Figure 1 (upper panels) displays (a) the CMD of the kinematically selected Milky Way halo within 2 Kpc of the Sun (with |b|>30 to restrict disk contamination) and (b) the CMD of a geometrically defined thick disk (|Z|>1100) within the same volume. We compared the distribution of stars in these observed CMDs with that in CMDs computed with state-of-the-art stellar evolution models (Pietrinferni et al. 2006) and found the combination of ages and chemical compositions of the stars that best reproduce the observed CMDs. These best-fit CMDs are displayed in the bottom two panels of Figure 1. The model CMDs clearly succeed at reproducing the various features observed in the empirical CMDs.

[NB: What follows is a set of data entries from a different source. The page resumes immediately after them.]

First-principles data

| Formula | Symmetry | Case | Functional | Remark | Result |
|---|---|---|---|---|---|
| In2BiSbO4 | P2/m, #10 | - | SCAN | doubtful | density of electronic states g(E) within roughly 0.4 eV on either side of the Fermi level 0.166 states/eV per atom |
| YPt2B2C | I4/mmm, #139 | - | r2SCAN meta-GGA | - | density of electronic states g(E) within roughly 0.4 eV on either side of the Fermi level 0.294 states/eV per atom |
| TiPt5P | P4/mmm, #123 | Cl at the P position (ClP), 1/4 substitution | HSE06 hybrid DFT | - | density of electronic states g(E) within roughly 0.4 eV on either side of the Fermi level 0.328 states/eV per atom |
| CrRh2Se4 | P-1 | neutral Se vacancy (4-fold site), 28-atom cell | r2SCAN meta-GGA | - | density of electronic states g(E) within roughly 0.4 eV on either side of the Fermi level 0.377 states/eV per atom; spin polarization around the Fermi energy -6.26 %; total magnetization of the cell 0.459 μB; largest atomic spin magnetic moment 3.453 μB |
| Sr3InO | Pm-3m, #221 | neutral O monovacancy (VO), periodic cell with 40 atoms | DFT (PBEsol) | - | density of electronic states g(E) within roughly 0.4 eV on either side of the Fermi level 0.705 states/eV per atom |
| TiVRhGa | F-43m, #216 | Ru at the Rh position (Ru_Rh), 1/8 substitution | DFT (PBEsol) | - | density of electronic states g(E) within roughly 0.4 eV on either side of the Fermi level 0.388 states/eV per atom; spin polarization around the Fermi energy 47.29 %; total magnetization of the cell 23 μB; largest atomic spin magnetic moment 2.226 μB |
| HfZr2PtTe8 | P3m1 | neutral Zr vacancy (site 2 of 2), 36-atom cell | SOGGA | doubtful: the cell's symmetry or starting geometry may have kept it from a lower structure | density of electronic states g(E) within roughly 0.4 eV on either side of the Fermi level 0.392 states/eV per atom |
| hcp Ag | P6_3/mmc, #194 | substitutional Al impurity (AlAg), 1/36 substitution | HSE06 hybrid DFT | doubtful | density of electronic states g(E) within roughly 0.4 eV on either side of the Fermi level 0.205 states/eV per atom |
| CoAgCu | C2/m, #12 | neutral Co monovacancy (VCo), periodic cell with 36 atoms | DFT (PBEsol) | - | density of electronic states g(E) within roughly 0.4 eV on either side of the Fermi level 0.788 states/eV per atom; spin polarization around the Fermi energy -54.60 %; total magnetization of the cell 17.36 μB; largest atomic spin magnetic moment 1.687 μB |
| Ti3VSi2Ge2 | Pmmm, #47 | neutral Ti monovacancy (v_Ti) (site 3 of 3), periodic cell with 32 atoms | DFT (PBEsol) | - | density of electronic states g(E) within roughly 0.4 eV on either side of the Fermi level 0.693 states/eV per atom |
| Sc9ZrAl2 | P4/mmm, #123 | - | DFT-LDA | - | density of electronic states g(E) within roughly 0.4 eV on either side of the Fermi level 1.339 states/eV per atom |
| MgY2CoC | P4/mmm, #123 | Mn at the Co position (MnCo), 1/6 substitution | rev-vdW-DF2 | - | density of electronic states g(E) within roughly 0.4 eV on either side of the Fermi level 0.573 states/eV per atom |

Figure 2 displays the distribution of ages and metallicities of these best-fit model CMDs, divided in the blue and red sequences in the case of the halo CMD. The age distributions clearly demonstrate that the two sequences in the halo CMD are composed by stars that are coeval and formed at the earliest possible times in the life of the Universe. The difference in color is a result of the red and blue sequence stars having different metallicities. The inferred age distributions also clearly show that the thick disc population is younger than the two halo populations.These results, allow us to tightly constrain that the merger occurred 10 Gyr ago, and to conclude that the red sequence is composed by stars formed in the Milky Way during its first ~ 3 Gyr of evolution, right before the merger with Gaia-Enceladus took place, and heated to halo-like kinematics by the impact. The associated infalling gas would have contributed to maintain and stoke star formation in the early disk to its maximum inferred intensity 9.5 Gyr ago.